I mean, in addition to that, we should have significant unsecured debt capacity also to cover any potential shortfall if we find that interesting.
That's super helpful. Just as a follow-up on that, do you think that, you know, with the cash on hand on the equity raise from earlier, is there any other liquidity needs from the equity side as you see it, given your visibility on the credit side to tackle the $350 here in the CB?
I think, just like I said, I think we have very good space for what we have already in the assets and outlined on the three unencumbered rigs and the other five rigs on the bank facility. I think that's kind of leading to the answer on that question.
Yeah. No, that's fine. Thank you so much. Super quick one to add to this.
Thank you.
Yeah. Just on Mexico, super quick. The $46 million-$47 million you've received so far in Q4, do they include the upfront payment of new contracts or not?
That includes the upfront payment, yes.
Thanks. That's all for me. Thank you, guys.
Thank you for your question.
Thank you.
We are now taking the next question. Please stand by. The next question from Greg Lewis from BTIG. Please go ahead.

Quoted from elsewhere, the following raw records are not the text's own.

Computed values

With PBEsol (partly with r2SCAN force constants) + T-matrix and Boltzmann transport, we obtain for scandium on a lattice site in cubic diamond (C) (defects of charge +1 at 1 × 10²⁰ cm⁻³, no scattering by free electrons or holes) (remark: the same calculation in r2SCAN missed its lab check on dopants that give free carriers; rough, as its electronic state depends on the k-points; rough, as it relaxed to another structure than r2SCAN's; that move may be an artifact of one k-point; rough, as its distortion may be an artifact of one k-point) a relative reduction in κ_ph (300 K) of 80 % and a 300 K thermal resistivity rise due to defects of 1.8 m K/kW.
Calculations on Ti_Sc at the Σ11 (113)[1-10] symmetric tilt boundary in L1_2-ordered Al3Sc (Sc-site substitution, d = 1.5 Å from the GB plane, GB area per solute 1.11 nm²) with r²SCAN (remark: not checked against measurements) yield a ΔE_seg from a substitutional site in bulk Al3Sc (negative = attractive) of -0.18 eV.
With r²SCAN, we obtain for As on O's site in monoclinic HfO2 [P21/c] (on the O site with 3 Hf neighbours at a mean 2.08 Å, net spin 0 μB at charge +3 and 1 μB at charge +2, in a metastable form at charge +3) (remark: it has rearranged away from the named sites; one charge is never the lowest (negative U); the host also self-traps holes; such values missed their lab check) a photoluminescence linewidth at 0 K for recombination of a valence-band hole with the defect in charge state +2 of 0.40 eV.
With DD-r2SCAN, we obtain for S on C's site in 4H-SiC [P63mc] (on the hexagonal site of C, net spin 1 μB at charge +1 and 0 μB at charge 0) (remark: from an extrapolated curve; such barriers missed their lab check, and real ones can be far lower) a classical electron capture barrier at charge +1 from the configuration coordinate diagram of 0.02 eV.
Calculations on a Ga atom (neighbours O at 1.90, 1.91 and 2.01 Å; nearest metal Ga at 2.71 Å; 3.34 Å from the defect) with the most spin in its sphere at an O vacancy (charge +1; the missing O was bonded to 2 Ga and 1 Zn; nearest metals Ga at 1.1 Å, Zn at 2.1 Å, Ga at 2.8 Å, Ga at 3.0 Å and Ga at 3.2 Å) in glassy InGaZnO4 with r²SCAN (remark: a learned potential made the glass; this form is never the stable one in HSE06) yield a s-orbital spin population in the atom's PAW sphere of 0.227 electrons, a p-orbital spin population in the atom's PAW sphere of 0.132 electrons and a spin-up minus spin-down d occupation in the atom's PAW sphere of -0.006 electrons.
Calculations on an O atom (bonded to 1 In and 3 Zn at 1.97 to 2.08 Å) in a-In-Zn-O (cation ratio In:Zn = 1:3) (defect-free quenched configuration #4) with HSE06 on r2SCAN geometries (remark: such values missed their lab check; a learned potential made the glass) yield a C_Q(¹⁷O) of -2.23 MHz.
With r²SCAN, we obtain for Sn at the symmetric Σ7 [-111] tilt grain boundary on the (321) plane in bcc Mo (one solute per 0.93 nm² of boundary area) (remark: not checked against measurements) a free-surface segregation energy, ΔE_seg^FS, relative to substitutional solute in bulk Mo, with the solute where cleavage leaves it (negative = segregation favored) of -2.12 eV.
Calculations on the gas-phase ligand-exchange reaction GeCl4 + SiH2I2 → GeCl3I + SiH2ClI with transition-state theory with Eckart tunneling on r2SCAN-D4//ωB97X-D3(BJ) (remark: not checked against measurements) yield a log10(k_∞/cm³ molecule⁻¹ s⁻¹) at 100 °C of -34.5, a log10(k_∞/cm³ molecule⁻¹ s⁻¹) at 200 °C of -30.4, a log10(k_∞/cm³ molecule⁻¹ s⁻¹) at 300 °C of -27.6 and a log10(k_∞/cm³ molecule⁻¹ s⁻¹) at 400 °C of -25.7.
With RPBE//rev-vdW-DF2, we obtain for CH3C(CH)CHC(CH3)CH2O adsorbed on Ru(10-11) (remark: the same calculation in rev-vdW-DF2 missed its lab check) a formation energy referenced to gas-phase CH4, H2O and H2 of 7.55 eV.
Calculations on Br⁺ fragment ion production via e⁻ + RhBr3 → RhBr2 + Br⁺ + 2e⁻ in the gas phase with CCSD(T)//ωB97X-D3(BJ) (remark: not checked against measurements; a ground state's spin is unsure) yield a thermochemical threshold at 0 K of 13.52 eV.
With RPBE//rev-vdW-DF2, we obtain for the surface reaction CH3CCHC_ads → CH2CCHC_ads + H_ads on CoSi2(110), Co/Si termination a forward barrier E_a,fwd, referenced to the adsorbed reactant of 0.64 eV.
Calculations on dissociative attachment of a free electron to an isolated CrCl molecule to form Cr⁻ and Cl with ωB97M-V//ωB97X-D3(BJ) (remark: not checked against measurements) yield a thermochemical threshold at 0 K of 3.36 eV.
First-principles data

formula; system; functional; remark; gas-phase electronic energy component of the Gibbs free energy of activation at 25 °C [kJ mol⁻¹]; continuum solvation component of the Gibbs free energy barrier at 25 °C [kJ mol⁻¹]; ZPE contribution to ΔG‡ at 25 °C [kJ mol⁻¹]; thermal enthalpy contribution to the Gibbs free energy of activation at 25 °C [kJ mol⁻¹]; entropy term (-TΔS) of the free energy barrier at 25 °C [kJ mol⁻¹]
the aqueous cleavage of the Si-Si bond of SiHF2-SiH3 (a cluster model of silicon) by F⁻; 3 further explicit waters, etchant at 1 mol/L, associative path; ωB97M-V/SMD//B3LYP-D4; this method missed its lab check; 93.8; -28.7; -3.2; -4.0; 7.8
the aqueous cleavage of the Si-Si bond of Si(SiH3)F2-SiH3 (a cluster model of silicon) by HF; 2 further explicit waters, etchant at 1 mol/L, associative path; ωB97M-V/SMD//B3LYP-D4; this method missed its lab check; 108.2; -72.3; 3.5; -0.6; 50.4
aqueous In(OH)2(H2O)-AsH2 + HCl reaction (In–As cleavage, InAs cluster model); 3 further explicit waters, etchant at 1 mol/L, its parts already together, a path on which the metal first binds the new group; ωB97M-V/SMD//B3LYP-D4; "this method missed its lab check; the metal has fewer neighbors than in many solids, so may react far more easily than its film; the metal may hold too few waters; ωB97M-V's barriers on metals are below measured ones"; 142.1; -34.1; -11.8; -3.8; 9.9
aqueous cleavage of the Si-N bond of Si(NHSiH3)3-NH2 (a cluster model of silicon nitride) by water (helped by acetic acid); 3 further explicit waters, etchant at 1 mol/L, associative path; ωB97M-V/SMD//B3LYP-D4; "this method missed its lab check; ωB97M-V's Si-N barriers are far below those from measured etch rates"; 69.9; -46.9; 7.5; -5.6; 14.4
Si–C scission (cluster: SiF3-CH3, model for: low-k SiCOH, etchant: aq. F⁻); 4 further explicit waters, etchant at 1 mol/L, associative path; ωB97M-V/SMD//B3LYP-D4; this method missed its lab check; 167.9; -41.0; -11.0; -3.4; 9.1
H2F3⁻ attack on Si(OSiH3)3–H (molecular model of native silicon oxide) in water with rupture of the Si–H bond; 3 further explicit waters, etchant at 1 mol/L, associative path; ωB97M-V/SMD//B3LYP-D4; "this method missed its lab check; B3LYP-D4 and ωB97M-V disagree, so the saddle may be misplaced"; -9.7; 4.7; 9.6; -7.0; 79.0
aqueous cleavage of the Ge-H bond of GeH(GeH3)2-H (a cluster model of germanium) by OH⁻ with N(CH3)4⁺; 3 further explicit waters, etchant at 1 mol/L, its parts already together, direct path with no adduct; ωB97M-V/SMD//B3LYP-D4; "this method missed its lab check; rough, as its top isn't a saddle; ωB97M-V's barriers for Ge and SiGe are far above those from measured etch rates"; 129.1; -64.7; -4.8; 4.2; 45.7
aqueous cleavage of the Zn-O bond of Zn(OH)(H2O)2-OIn(OH)2(H2O) (a cluster model of an oxide of In, Ga, Zn or Sn, such as IGZO or ITO) by HF with H3O⁺; 3 further explicit waters, etchant at 1 mol/L, its parts already together, a path on which the metal first binds the new group; ωB97M-V/SMD//B3LYP-D4; "this method missed its lab check; the metal has fewer neighbors than in many solids, so may react far more easily than its film; the metal may hold too few waters; ωB97M-V's barriers on metals are below measured ones; forms with a further bridge, which can be much lower, were left out"; 3.9; 41.2; -2.6; 1.3; -4.2
aqueous reaction of H3PO4 with Si(NH2)(OH)2–NH2 (a molecular model of silicon nitride) to cleave the Si–N linkage; 3 further explicit waters, etchant at 1 mol/L, associative path; ωB97M-V/SMD//B3LYP-D4; "this method missed its lab check; ωB97M-V's Si-N barriers are far below those from measured etch rates"; 19.2; 33.0; -13.7; 3.0; -6.9
aqueous cleavage of the Hf-N bond of Hf(NH2)3-NHHf(NH2)3 (a cluster model of a nitrogen-rich nitride of Hf) by H3PO4; 3 further explicit waters, etchant at 1 mol/L, a path on which the metal first binds the new group; ωB97M-V/SMD//B3LYP-D4; "this method missed its lab check; another path, with a much lower barrier, may be taken instead; the metal has fewer neighbors than in many solids, so may react far more easily than its film; the metal may hold too few waters; ωB97M-V's barriers on metals are below measured ones; forms with a further bridge, which can be much lower, were left out"; 126.2; -39.0; -11.6; -0.8; 1.9
the aqueous cleavage of the Si-O bond of Si(CH=CH2)(OH)2-OSiH3 (a cluster model of a low-k film or a silane's monolayer) by F⁻; 3 further explicit waters, etchant at 1 mol/L, associative path; ωB97M-V/SMD//B3LYP-D4; this method missed its lab check; -99.4; 79.5; 16.5; -6.6; 70.0
Si-N bond-breaking reaction in wet etching of silicon nitride (modeled as a Si(NHSiH3)2(OH)-NHSiH3 cluster) by aqueous OH⁻ with N(CH3)4⁺; 3 further explicit waters, etchant at 1 mol/L, its parts already together, associative path; ωB97M-V/SMD//B3LYP-D4; "this method missed its lab check; ωB97M-V's Si-N barriers are far below those from measured etch rates"; 113.3; -69.4; 2.5; -9.2; 23.6
the aqueous cleavage of the Si-Si bond of SiH2(OH)-Si(SiH3)3 (a cluster model of silicon) by water; 3 further explicit waters, in pure water, direct path with no adduct; ωB97M-V/SMD//B3LYP-D4; this method missed its lab check; 158.6; -116.0; -6.3; 3.9; 31.3
aqueous SiH2(OH)-Ge(GeH3)3 + HF reaction (Si–Ge cleavage, SiGe cluster model); 3 further explicit waters, etchant at 1 mol/L, associative path; ωB97M-V/SMD//B3LYP-D4; "this method missed its lab check; ωB97M-V's barriers for Ge and SiGe are far above those from measured etch rates"; 5.5; -17.0; 6.8; -3.8; 63.1
aqueous oxidation of the Si-Si bond of SiH(SiH3)2-SiH3 (a cluster model of silicon) by H2O2 with H3O⁺; 3 further explicit waters, etchant at 1 mol/L, its parts already together, one-step oxidation; ωB97M-V/SMD//B3LYP-D4; this method missed its lab check; 35.3; 56.8; -2.5; 0.5; 52.3
the aqueous cleavage of the Ge-H bond of Ge(GeH3)3-H (a cluster model of germanium) by HF2⁻; 3 further explicit waters, etchant at 1 mol/L, direct path with no adduct; ωB97M-V/SMD//B3LYP-D4; "this method missed its lab check; ωB97M-V's barriers for Ge and SiGe are far above those from measured etch rates"; 42.5; 39.9; -0.8; 3.1; 50.4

Yeah. Hey, thank you, and good afternoon, everybody. I did have a question around the last comment around, you know, opportunities in the rig market and the ongoing financing. As I look at, you know, your fleet status report, clearly there's a lot of customer options on some of these rigs. Given when they were fixed, I imagine that some of those customer options are, you know, maybe below leading-edge dayrates. Are those options viewed as backlog given the fact that they're in the money for the customer, do you think?
I think that at this moment, the way you need to see the options, first, there is a blend in the options, right? That we have options that are allowing the customer to continue on the existing contract rate, which clearly at the moment makes a lot of sense. For most of these customers, we would expect them to continue. Some of the options that we have and that our customers have are at mutual agreement on market price. Some of them will be renegotiated even though they are seen as an option. It is really a blend in that, and I think that it is clear that the more unpriced options that we have, the better it is to have a discussion with the customers today.
I think that goes similarly for any long-term contract that you have out of the past. These rates are likely to be lower than what you see in the market today. Also, a reason for us that we are clearly very careful with the two remaining rigs that we have. We absolutely want to make sure that they are having market representative rates when fixed, and not that we are fixing them for the sake of fixing them at a rate that is not optimal for the investments that we have made so far. I think that is best way to look at it. Speaking specifically about the options, there is a blend of priced and unpriced options in that.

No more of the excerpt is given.